The program was not restructured and therefore never approved by the President or Board of Regents. No new students were admitted. The library school was dead.

This is not an impartial account of the school’s closing. I was accepted into the University of Minnesota program in the summer of 1980 and graduated, in absentia, in December 1982. I was present when the visiting team for the Committee on Accreditation (COA) of the American Library Association (ALA) made its site visit in 1980 and issued its reaccreditation report in 1981. I participated in formal and informal discussions with fellow students, faculty, and administrators on the status of the school. Part of my second year in the program was spent lobbying administrators and regents to keep the school open. Three days after my final oral examination, in late September 1982, I left the university for my first professional position. Since then, over three decades of experience, I occasionally received appeals from the University’s alumni association for donations. In many of those cases I offered a polite reply: when the university could tell me why they closed my school I would then consider making a donation. Not surprisingly, they never provided an answer.
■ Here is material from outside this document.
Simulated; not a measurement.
{"formula": "Ba3SrBr8", "space_group": "I4/mmm", "property": "orbital make-up of the electronic states", "method": {"name": "r²SCAN+rVV10, with Löwdin's projections of the states", "program": "our DFT code", "known_error": "In our tests on 61 crystals, our DFT code and VASP agreed within 0.05 eV on a centre and 1 point on a share nine times in ten, but another choice of orbitals often changes a share by 10 to 60% of itself, and typically moves a centre by 0.1 eV, or by 0.3 for an early metal's d and 0.7 for a metal's p."}, "notes": ["Our DFT code projects the states on free atoms' orbitals, made orthogonal by Löwdin's method, and our own script averages over energy, so counts and shares are approximate.", "A shell's centre is the mean energy of the middle 80% of its filled states, over all its element's atoms, and its marks are the means around their 10% and 90% points. Its count includes its share of the bonds, so a formally empty shell has one too.", "Energies are from the valence-band top, and states are counted down to −17 eV. A shell may have gaps between its marks, so its centre is a mean and needn't be a level. Weight in a distant band can pull a mark far out, and the centre too.", "The shares of the highest filled and the lowest empty state are means over any states that are degenerate with them. Those within 0.3 eV can differ, since a flatter band nearby can outweigh that state.", "The rest of the states lies in shells that aren't named, such as most elements' outer s, or in no orbital, as between the atoms. Most metals' empty p shells aren't projected on, so their neighbours' counts and shares take in part of that weight.", "The empty d shells of Ba and Sr are projected on for the shares, and not for the counts.", "The d shells of Ba and Sr are wide enough to take in part of the neighbours' states, so their weight in the filled states can be too high.", "These states are calculated without spin–orbit coupling, which would split Ba 5p and Br 4p.", "The remaining notes are on the crystal's structure and ground state.", "The gap of a halide in r²SCAN+rVV10 is typically 25 to 35% too narrow, by our tests."], "values": {"filled_shells": {"Ba 5p": {"electrons_per_atom": 6.0, "centre_eV": -11.14, "lower_mark_eV": -11.6, "upper_mark_eV": -10.9}, "Br 4p": {"electrons_per_atom": 5.8, "centre_eV": -1.18, "lower_mark_eV": -2.0, "upper_mark_eV": -0.3}}, "shares_within_0.3_eV_of_the_valence_band_top_percent": {"Br 4p": 97, "Ba 5d": 2, "Sr 4d": 1, "the rest": 1}, "shares_within_0.3_eV_of_the_conduction_band_bottom_percent": {"Ba 5d": 67, "Br 4p": 5, "Sr 4d": 2, "the rest": 26}, "shares_of_the_highest_filled_state_percent": {"Br 4p": 99, "the rest": 1}, "shares_of_the_lowest_empty_state_percent": {"Ba 5d": 75, "Br 4p": 4, "Sr 4d": 1, "the rest": 21}}, "structure": {"cell": {"a": 7.589, "c": 15.17}, "sites": [["Ba", "2a", 0, 0, 0], ["Ba", "4d", 0, 0.5, 0.25], ["Sr", "2b", 0, 0, 0.5], ["Br", "16m", 0.245, 0.245, 0.3773]], "relaxed_in": "r²SCAN+rVV10", "starting_structure": "a calculated one from the Alexandria database"}, "ground_state": {"method": "r²SCAN+rVV10", "program": "our DFT code", "energy_above_hull_meV_per_atom": 30, "magnetic_order": "none"}, "notes_on_the_results": {"notes": ["The highest energy at which Ba 5p holds most of the states is −10.82 eV, and the next band begins 8.20 eV above that."]}, "run_times": {"this_property": ["Our DFT code, r²SCAN+rVV10 single point with density of states, 2 runs (12 atoms, 4×4×4 k-mesh, 8×8×8 k-mesh for the density of states): 23 to 30 s each on 16 vCPUs (Intel Xeon).", "Of these, the runs added for the analysis of the shells (methods run: r²SCAN+rVV10) used 8.0 vCPU-minutes.", "Of these, the runs added for the analysis of the band edges (methods run: r²SCAN+rVV10) used 6.1 vCPU-minutes.", "A calculation may also rest on runs that weren't added for it."]}}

I had my own suspicions on why the school closed, based on my own experience, but never felt compelled until recently to search further for more definitive answers. My experience told me that the school closed because of internal university politics. The dean of the College of Liberal Arts, by his own admission in my presence, could not understand why he and the college were saddled with the library school. The director of the library school did not have collegial or productive relationships with the dean or other administrators; there was a clash of personalities between the dean and the director. Some members of the faculty had been characterized by the dean and others outside the school (and perhaps a few within) as “dead wood.” The library school faculty did not have a strong record of bringing in outside grant funding. A strong relationship did not exist between the library school faculty and practicing professionals within the university library system; indeed, in some cases these relationships were antagonistic. The school, although well enrolled, was behind the times when it came to new technologies and the impact computers were having on the information environment. A sizeable state budget deficit, passed on in part to the university, meant that some programs would be targeted for elimination. The school, along with other programs within the university system, was in the budget spotlight.

These were my suspicions, my recollections from the time. Many of them proved true, but it was not until I took a closer look at the history of the program and its interactions with the university and profession that they were in some ways confirmed. This is a record of that confirmation. Thirty years have passed since the Budget Executive issued its report. Many of the principals in the drama are retired or deceased. In my present position I have almost immediate access to most of the primary sources. It is time to tell the story.